At 01:20, five seconds after passing waypoint IGARI assigned to Singapore,7 and 90 seconds after its last radio transmission, the transponder – the main means of communication between the aircraft and air traffic control – is switched off. Or it switches itself off. The button is located between the seats of the two pilots. Switching the button is as easy as turning a car radio on or off, requiring a quarter-turn in one direction or the other. But switching the transponder off between two air traffic control zones is an extraordinary thing to do – and highly suspicious. According to the information provided by the Malaysian authorities one week later, the aircraft first turns to starboard for a few seconds, and then starts making a U-turn to the port side and heads west-south-west. Then the ACARS system (which automatically controls the sending of technical information) is switched off as well. Or, again, it switches itself off somehow. Pilots are not even taught the procedure for doing this, because there is no imaginable reason for switching off the ACARS system, never any justification for doing so, whatever the situation. Although often described later as ‘complicated’, the procedure is in fact not particularly complex. With three clicks on the communications page of the trackpad, it is possible to deactivate the three transmission modes. The two actions – switching off the transponder and, a little later, the ACARS system – at first sight rule out the most frequently encountered scenarios in any accident: technical failure, pilot suicide and in-flight explosion. They suggest that someone has taken control of the aircraft in a way that has never previously occurred in the history of aviation.8

Deprived of its ACARS system, the aircraft does not transmit even the slightest item of technical information, which, when relayed by satellite, could have enabled it to be located. And so the 01:37 ACARS bulletin is not sent. Nor is the 02:07 bulletin. Is the alarm raised immediately at Boeing, Rolls-Royce and Malaysia Airlines? At first sight, yes, ‘necessarily’, assume all the experts questioned just after the aircraft’s disappearance. But not a single comment, explanation or technical insight will be forthcoming from the American plane maker Boeing or the British jet engine manufacturer Rolls-Royce, these two cornerstones of the global aircraft industry. When Air France Flight 447 went down between Rio de Janeiro and Paris in 2009, the last ACARS bulletin made it possible to locate the crash site, as the indications gave the crash time to within five minutes.
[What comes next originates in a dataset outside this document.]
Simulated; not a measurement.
{"formula": "Na7NbP4", "space_group": "Pmn2_1", "property": "Bader charges", "method": {"name": "r²SCAN, with Bader's analysis of the density", "program": "our DFT code", "known_error": "In our tests on over 100 crystals, our DFT code's and VASP's mean charges of an element differed by 0.01 e in the median, and by about 0.3 e at most, in perchlorates, where our DFT code's match a calculation with all the electrons."}, "notes": ["Sites are numbered by element in the order of the structure's list, and are given only where an element's atoms differ by 0.05 e or more.", "A Bader charge is not an oxidation state: in a salt it's usually smaller, and in an alloy it also counts how the atoms share the space.", "Our own script averages the atoms' charges, and gives any maximum of the density on a bond between two like atoms of a non-metal or metalloid to those atoms.", "The remaining notes are on the crystal's structure and ground state.", "The gap in r²SCAN is typically 20 to 30% too narrow, by our tests."], "structure": {"cell": {"a": 8.875, "b": 8.145, "c": 7.365}, "sites": [["Na", "2a", 0, 0.0718, 0], ["Na", "2a", 0, 0.3415, 0.3366], ["Na", "2a", 0, 0.9025, 0.4667], ["Na", "4b", 0.227, 0.1708, 0.6528], ["Na", "4b", 0.2447, 0.5637, 0.5148], ["Nb", "2a", 0, 0.6853, 0.8587], ["P", "2a", 0, 0.408, 0.7436], ["P", "2a", 0, 0.6622, 0.1817], ["P", "4b", 0.2233, 0.8358, 0.7658]], "relaxed_in": "r²SCAN", "starting_structure": "a guess, made by putting other elements into another crystal's structure, and relaxing or resizing it with learned potentials"}, "values": {"mean_charges_e": {"Na": 0.81, "Nb": 1.41, "P": -1.77}, "charges_of_unlike_sites_e": {"P1": -1.77, "P2": -1.72, "P3": -1.8}, "mean_basin_volumes_Å3": {"Na": 10.3, "Nb": 16.5, "P": 44.4}}, "ground_state": {"method": "r²SCAN", "program": "our DFT code", "energy_above_hull_meV_per_atom": 0, "magnetic_order": "none"}, "run_times": {"this_property": ["Our DFT code, r²SCAN single point with Bader charges (24 atoms, 72 k-points): 20 s on 16 vCPUs (Intel Xeon)."]}}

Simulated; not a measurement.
{"formula": "WOCl4", "space_group": "I4", "property": "cell", "units": {"volume": "Å³ per atom", "a": "Å", "c": "Å"}, "notes": ["The measured volume is a single paper's, mostly at room temperature, and other papers' can differ from it by 1 or 2%.", "A calculated cell leaves out zero-point and thermal expansion, unless its method names them.", "The starting structure is a measured one from the Crystallography Open Database, with 6 atoms in the primitive cell.", "The ground states with a U are in PBE+U (U = 6.2 eV on W).", "A method without structure_from relaxed the crystal itself. Its time sums all of its runs on this crystal, with any search of magnetic orders. A method with structure_from starts from that ground state, whose runs its time leaves out, and so does one with relaxed_again_from, which then relaxes the crystal by its own method. Runs on elements and free atoms, which many crystals share, are mostly left out too. Machines differ, so like runs' times can differ severalfold. K-points are counted before symmetry."], "caution": "Some of these results are doubtful; see the notes after them.", "measured": [{"quantity": "volume", "value": 23.94, "conditions": "at an unlisted temperature", "source": "Hess and Hartung, Zeitschrift für anorganische und allgemeine Chemie 344, 157, 1966; COD 1537407"}, {"quantity": "a", "value": 8.48, "conditions": "at an unlisted temperature", "source": "Hess and Hartung, Zeitschrift für anorganische und allgemeine Chemie 344, 157, 1966; COD 1537407"}, {"quantity": "c", "value": 3.995, "conditions": "at an unlisted temperature", "source": "Hess and Hartung, Zeitschrift für anorganische und allgemeine Chemie 344, 157, 1966; COD 1537407"}], "calculated": {"learned potentials": [{"method": "PET-MAD (a learned potential that was trained on r²SCAN), at its own relaxed structure and not DFT's", "program": "UPET 0.3.1; MACE 0.3.16; ASE 3.30", "calculation": "a look by learned potentials", "notes": ["If its parts are held together only weakly, the volume can be far off, since the energy then changes little with the gaps between them and no potential has dispersion."], "values": {"volume": 25.33}, "minus_measured": {"volume": 1.39}, "vCPU_hours": 0.5, "longest_run": "The learned potentials MACE-MPA-0, PET-MAD, PET-OMat and PET-OMATPES, relaxation in each (12 atoms): 78 s on 4 vCPUs (AMD EPYC)", "time_is_shared_with": ["PET-OMATPES"]}, {"method": "PET-OMATPES (a learned potential that was trained on r²SCAN), at its own relaxed structure and not DFT's", "program": "UPET 0.3.1; MACE 0.3.16; ASE 3.30", "calculation": "a look by learned potentials", "notes": ["If its parts are held together only weakly, the volume can be far off, since the energy then changes little with the gaps between them and no potential has dispersion."], "values": {"volume": 25.55}, "minus_measured": {"volume": 1.61}, "vCPU_hours": 0.5, "longest_run": "The learned potentials MACE-MPA-0, PET-MAD, PET-OMat and PET-OMATPES, relaxation in each (12 atoms): 78 s on 4 vCPUs (AMD EPYC)", "time_is_shared_with": ["PET-MAD"]}], "the local density approximation": [{"method": "LDA", "program": "our DFT code", "values": {"volume": 21.17, "a": 8.16, "c": 3.815}, "minus_measured": {"volume": -2.77, "a": -0.32, "c": -0.18}, "volume_above_measured_percent": -11.6, "vCPU_hours": 0.037, "longest_run": "Our DFT code, LDA relaxation (6 atoms, 81 k-points, 12 steps): 13 s on 4 vCPUs (AMD EPYC)"}], "GGAs": [{"method": "BLYP", "program": "our DFT code", "caution": "Some of these results are doubtful; see the notes after them.", "values": {"volume": 73.31}, "minus_measured": {"volume": 49.37}, "volume_above_measured_percent": 206.2, "vCPU_hours": 0.3, "longest_run": "Our DFT code, BLYP relaxation, unconverged (6 atoms, 135 k-points, 30 steps): 2.1 min on 4 vCPUs (AMD EPYC)", "notes_on_the_results": {"notes": ["Its relaxed structure has space group I4mm."]}}, {"method": "PBE", "program": "VASP 6.6.1", "caution": "Some of these results are doubtful; see the notes after them.", "values": {"volume": 30.93, "a": 9.647, "c": 3.988}, "minus_measured": {"volume": 6.99, "a": 1.167, "c": -0.007}, "volume_above_measured_percent": 29.2}, {"method": "PBE", "program": "our DFT code", "caution": "Some of these results are doubtful; see the notes after them.", "values": {"volume": 30.96, "a": 9.645, "c": 3.994}, "minus_measured": {"volume": 7.02, "a": 1.165, "c": -0.001}, "volume_above_measured_percent": 29.3, "vCPU_hours": 0.053, "longest_run": "Our DFT code, PBE relaxation (6 atoms, 81 k-points, 22 steps): 26 s on 4 vCPUs (AMD EPYC)"}, {"method": "PBEsol", "program": "our DFT code", "values": {"volume": 25.19, "a": 8.822, "c": 3.883}, "minus_measured": {"volume": 1.25, "a": 0.342, "c": -0.112}, "volume_above_measured_percent": 5.2, "vCPU_hours": 0.039, "longest_run": "Our DFT code, PBEsol relaxation (6 atoms, 81 k-points, 10 steps): 11 s on 4 vCPUs (AMD EPYC)"}, {"method": "PBEsol", "program": "VASP 6.6.1", "values": {"volume": 25.18, "a": 8.824, "c": 3.881}, "minus_measured": {"volume": 1.24, "a": 0.344, "c": -0.114}, "volume_above_measured_percent": 5.2}, {"method": "revPBE", "program": "our DFT code", "caution": "Some of these results are doubtful; see the notes after them.", "values": {"volume": 51.57}, "minus_measured": {"volume": 27.63}, "volume_above_measured_percent": 115.4, "vCPU_hours": 0.25, "longest_run": "Our DFT code, revPBE relaxation (6 atoms, 160 k-points, 27 steps): 2.5 min on 4 vCPUs (AMD EPYC)", "notes_on_the_results": {"notes": ["Its relaxed structure has space group I4mm."]}}, {"method": "RPBE", "program": "our DFT code", "caution": "Some of these results are doubtful; see the notes after them.", "values": {"volume": 42.12, "a": 9.506, "c": 5.594}, "minus_measured": {"volume": 18.18, "a": 1.026, "c": 1.599}, "volume_above_measured_percent": 75.9, "vCPU_hours": 0.09, "longest_run": "Our DFT code, RPBE relaxation, unconverged (6 atoms, 81 k-points, 30 steps): 43 s on 4 vCPUs (AMD EPYC)", "notes_on_the_results": {"notes": ["Its relaxation moved far from the starting structure, so its bonding may differ from the real crystal's."]}}], "GGAs with dispersion forces": [{"method": "BEEF-vdW", "program": "VASP 6.6.1", "values": {"volume": 27.2, "a": 8.969, "c": 4.058}, "minus_measured": {"volume": 3.26, "a": 0.489, "c": 0.063}, "volume_above_measured_percent": 13.6}, {"method": "optB86b-vdW", "program": "VASP 6.6.1", "values": {"volume": 23.25, "a": 8.462, "c": 3.896}, "minus_measured": {"volume": -0.69, "a": -0.018, "c": -0.099}, "volume_above_measured_percent": -2.9}, {"method": "optB88-vdW", "program": "VASP 6.6.1", "values": {"volume": 23.3, "a": 8.462, "c": 3.905}, "minus_measured": {"volume": -0.64, "a": -0.018, "c": -0.09}, "volume_above_measured_percent": -2.7}, {"method": "PBE+D3", "program": "our DFT code", "caution": "Some of these results are doubtful; see the notes after them.", "values": {"volume": 23.74, "a": 8.517, "c": 3.927}, "minus_measured": {"volume": -0.2, "a": 0.037, "c": -0.068}, "volume_above_measured_percent": -0.8, "vCPU_hours": 0.042, "longest_run": "Our DFT code, PBE+D3 relaxation (6 atoms, 81 k-points, 8 steps): 16 s on 4 vCPUs (AMD EPYC)"}, {"method": "rev-vdW-DF2", "program": "VASP 6.6.1", "values": {"volume": 23.39, "a": 8.487, "c": 3.896}, "minus_measured": {"volume": -0.55, "a": 0.007, "c": -0.099}, "volume_above_measured_percent": -2.3}, {"method": "revPBE+D3", "program": "our DFT code", "caution": "Some of these results are doubtful; see the notes after them.", "values": {"volume": 23.18, "a": 8.398, "c": 3.944}, "minus_measured": {"volume": -0.76, "a": -0.082, "c": -0.051}, "volume_above_measured_percent": -3.2, "vCPU_hours": 0.052, "longest_run": "Our DFT code, revPBE+D3 relaxation (6 atoms, 81 k-points, 10 steps): 24 s on 4 vCPUs (AMD EPYC)"}, {"method": "rVV10", "program": "VASP 6.6.1", "values": {"volume": 23.09, "a": 8.393, "c": 3.933}, "minus_measured": {"volume": -0.85, "a": -0.087, "c": -0.062}, "volume_above_measured_percent": -3.5}, {"method": "vdW-DF-cx", "program": "VASP 6.6.1", "values": {"volume": 24.08, "a": 8.62, "c": 3.89}, "minus_measured": {"volume": 0.14, "a": 0.14, "c": -0.105}, "volume_above_measured_percent": 0.6}, {"method": "vdW-DF2", "program": "VASP 6.6.1", "values": {"volume": 25.15, "a": 8.679, "c": 4.006}, "minus_measured": {"volume": 1.21, "a": 0.199, "c": 0.011}, "volume_above_measured_percent": 5.0}, {"method": "vdW-DF3-opt2", "program": "VASP 6.6.1", "values": {"volume": 22.82, "a": 8.397, "c": 3.883}, "minus_measured": {"volume": -1.12, "a": -0.083, "c": -0.112}, "volume_above_measured_percent": -4.7}], "meta-GGAs": [{"method": "LAK", "program": "VASP 6.6.1", "values": {"volume": 23.81, "a": 8.457, "c": 3.995}, "minus_measured": {"volume": -0.13, "a": -0.023, "c": 0.0}, "volume_above_measured_percent": -0.5}, {"method": "MS2", "program": "VASP 6.6.1", "values": {"volume": 26.6, "a": 9.023, "c": 3.92}, "minus_measured": {"volume": 2.66, "a": 0.543, "c": -0.075}, "volume_above_measured_percent": 11.1}, {"method": "revTPSS", "program": "VASP 6.6.1", "caution": "Some of these results are doubtful; see the notes after them.", "values": {"volume": 36.45, "a": 10.53, "c": 3.945}, "minus_measured": {"volume": 12.51, "a": 2.05, "c": -0.05}, "volume_above_measured_percent": 52.3, "notes_on_the_results": {"notes": ["Its relaxation moved far from the starting structure, so its bonding may differ from the real crystal's."]}}, {"method": "r²SCAN", "program": "our DFT code", "values": {"volume": 25.24, "a": 8.777, "c": 3.931}, "minus_measured": {"volume": 1.3, "a": 0.297, "c": -0.064}, "volume_above_measured_percent": 5.4, "vCPU_hours": 0.091, "longest_run": "Our DFT code, r²SCAN relaxation (6 atoms, 81 k-points, 10 steps): 38 s on 4 vCPUs (Intel Xeon)"}, {"method": "r²SCAN", "program": "VASP 6.6.1", "values": {"volume": 25.18, "a": 8.777, "c": 3.922}, "minus_measured": {"volume": 1.24, "a": 0.297, "c": -0.073}, "volume_above_measured_percent": 5.2}, {"method": "r²SCAN", "program": "ABINIT 10.8.3", "values": {"volume": 25.55, "a": 8.829, "c": 3.932}, "minus_measured": {"volume": 1.61, "a": 0.349, "c": -0.063}, "volume_above_measured_percent": 6.7}, {"method": "r²SCAN+D3", "program": "our DFT code", "caution": "Some of these results are doubtful; see the notes after them.", "values": {"volume": 23.49, "a": 8.488, "c": 3.913}, "minus_measured": {"volume": -0.45, "a": 0.008, "c": -0.082}, "volume_above_measured_percent": -1.9, "vCPU_hours": 0.083, "longest_run": "Our DFT code, r²SCAN+D3 relaxation (6 atoms, 81 k-points, 11 steps): 22 s on 4 vCPUs (AMD EPYC)"}, {"method": "r²SCAN+D4", "program": "our DFT code", "values": {"volume": 23.81, "a": 8.541, "c": 3.916}, "minus_measured": {"volume": -0.13, "a": 0.061, "c": -0.079}, "volume_above_measured_percent": -0.5, "vCPU_hours": 0.077, "longest_run": "Our DFT code, r²SCAN+D4 relaxation (6 atoms, 81 k-points, 10 steps): 22 s on 4 vCPUs (AMD EPYC)"}, {"method": "r²SCAN+rVV10", "program": "our DFT code", "values": {"volume": 23.09, "a": 8.429, "c": 3.901}, "minus_measured": {"volume": -0.85, "a": -0.051, "c": -0.094}, "volume_above_measured_percent": -3.5, "vCPU_hours": 0.077, "longest_run": "Our DFT code, r²SCAN+rVV10 single point with band energies (6 atoms, 81 k-points, bands at 80 k-points): 15 s on 4 vCPUs (AMD EPYC)"}, {"method": "SCAN", "program": "VASP 6.6.1", "values": {"volume": 24.88, "a": 8.706, "c": 3.939}, "minus_measured": {"volume": 0.94, "a": 0.226, "c": -0.056}, "volume_above_measured_percent": 3.9}], "functionals with a Hubbard U": [{"method": "PBE+U", "program": "our DFT code", "caution": "Some of these results are doubtful; see the notes after them.", "values": {"volume": 31.28, "a": 9.72, "c": 3.973}, "minus_measured": {"volume": 7.34, "a": 1.24, "c": -0.022}, "volume_above_measured_percent": 30.7, "vCPU_hours": 0.092, "longest_run": "Our DFT code, PBE+U relaxation (6 atoms, 81 k-points, 24 steps): 35 s on 4 vCPUs (AMD EPYC)"}], "hybrid functionals": [{"method": "B3LYP", "program": "our DFT code", "caution": "Some of these results are doubtful; see the notes after them.", "values": {"volume": 47.15, "a": 11.794, "c": 4.068}, "minus_measured": {"volume": 23.21, "a": 3.314, "c": 0.073}, "volume_above_measured_percent": 97.0, "vCPU_hours": 4.8, "longest_run": "Our DFT code, B3LYP relaxation (6 atoms, 45 k-points, 41 steps): 16 min on 16 vCPUs (AMD EPYC)", "notes_on_the_results": {"notes": ["Its relaxation moved far from the starting structure, so its bonding may differ from the real crystal's."]}}, {"method": "HSE06", "program": "our DFT code", "caution": "Some of these results are doubtful; see the notes after them.", "values": {"volume": 29.85, "a": 9.478, "c": 3.988}, "minus_measured": {"volume": 5.91, "a": 0.998, "c": -0.007}, "volume_above_measured_percent": 24.7, "vCPU_hours": 0.96, "longest_run": "Our DFT code, HSE06 relaxation (6 atoms, 45 k-points, 9 steps): 2.1 min on 16 vCPUs (AMD EPYC)"}, {"method": "HSE06", "program": "VASP 6.6.1", "caution": "Some of these results are doubtful; see the notes after them.", "values": {"volume": 30.46, "a": 9.574, "c": 3.988}, "minus_measured": {"volume": 6.52, "a": 1.094, "c": -0.007}, "volume_above_measured_percent": 27.2}, {"method": "HSE06+D3", "program": "our DFT code", "caution": "Some of these results are doubtful; see the notes after them.", "values": {"volume": 23.11, "a": 8.411, "c": 3.92}, "minus_measured": {"volume": -0.83, "a": -0.069, "c": -0.075}, "volume_above_measured_percent": -3.5, "vCPU_hours": 0.59, "longest_run": "Our DFT code, r²SCAN+rVV10 relaxation (6 atoms, 81 k-points, 11 steps): 81 s on 4 vCPUs (AMD EPYC)"}, {"method": "HSEsol", "program": "our DFT code", "values": {"volume": 25.92, "a": 8.928, "c": 3.902}, "minus_measured": {"volume": 1.98, "a": 0.448, "c": -0.093}, "volume_above_measured_percent": 8.3, "vCPU_hours": 0.78, "longest_run": "Our DFT code, HSEsol relaxation (6 atoms, 45 k-points, 8 steps): 2.1 min on 16 vCPUs (Intel Xeon)"}, {"method": "PBE0", "program": "our DFT code", "caution": "Some of these results are doubtful; see the notes after them.", "values": {"volume": 30.72, "a": 9.606, "c": 3.995}, "minus_measured": {"volume": 6.78, "a": 1.126, "c": 0.0}, "volume_above_measured_percent": 28.3, "vCPU_hours": 1.2, "longest_run": "Our DFT code, PBE0 relaxation (6 atoms, 45 k-points, 14 steps): 3.4 min on 16 vCPUs (AMD EPYC)"}, {"method": "r²SCAN0", "program": "our DFT code", "values": {"volume": 25.55, "a": 8.813, "c": 3.948}, "minus_measured": {"volume": 1.61, "a": 0.333, "c": -0.047}, "volume_above_measured_percent": 6.7, "vCPU_hours": 0.67, "longest_run": "Our DFT code, r²SCAN0 relaxation (6 atoms, 45 k-points, 8 steps): 1.8 min on 16 vCPUs (Intel Xeon)"}, {"method": "r²SCANh", "program": "our DFT code", "values": {"volume": 25.41, "a": 8.795, "c": 3.941}, "minus_measured": {"volume": 1.47, "a": 0.315, "c": -0.054}, "volume_above_measured_percent": 6.1, "vCPU_hours": 0.61, "longest_run": "Our DFT code, r²SCANh relaxation (6 atoms, 45 k-points, 7 steps): 98 s on 16 vCPUs (AMD EPYC)"}]}, "without_a_value": [{"methods": ["AM05 in VASP"], "why": "It gave no result. The electrons did not reach self-consistency."}, {"methods": ["r²SCAN-L in VASP"], "why": "Our set-up doesn't run it."}, {"methods": ["OFR2 in VASP"], "why": "Our set-up doesn't run it."}], "notes_on_the_results": {"notes_on_several_methods": [{"methods": ["BLYP", "PBE", "revPBE", "RPBE", "revTPSS", "PBE+U", "B3LYP", "HSE06", "PBE0"], "note": "Its layers, chains or molecules are all but unbound in this functional, so its volume probably depends on where the relaxation stopped."}, {"methods": ["PBE+D3", "revPBE+D3", "r²SCAN+D3", "HSE06+D3"], "note": "D3's coefficients change steeply with this crystal's size, which may have given it a false cell, energy, modulus or magnetic order."}]}}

So has a perfect hijacking, leaving no trace, just taken place? Or, more accurately, an almost perfect hijacking. For even though it is no longer transmitting signals, the aircraft automatically receives a silent electromagnetic signal, called a ‘handshake ping’. Only the echo of the ping indicates whether it has been received. Until this unique situation arose, these pings had never been used for the purpose of locating an aircraft. Mathematical extrapolations of the highest order of complexity will be needed in an effort to interpret these last indications of the aircraft’s whereabouts, and thus deduce from them its final trajectory.

After the message ‘Good night, Malaysian three seven zero’, we know nothing more of what happened in the sky on board MH370. On the ground, however, it is the start of many hours of tragic blundering, during which time the Boeing vanished into thin air.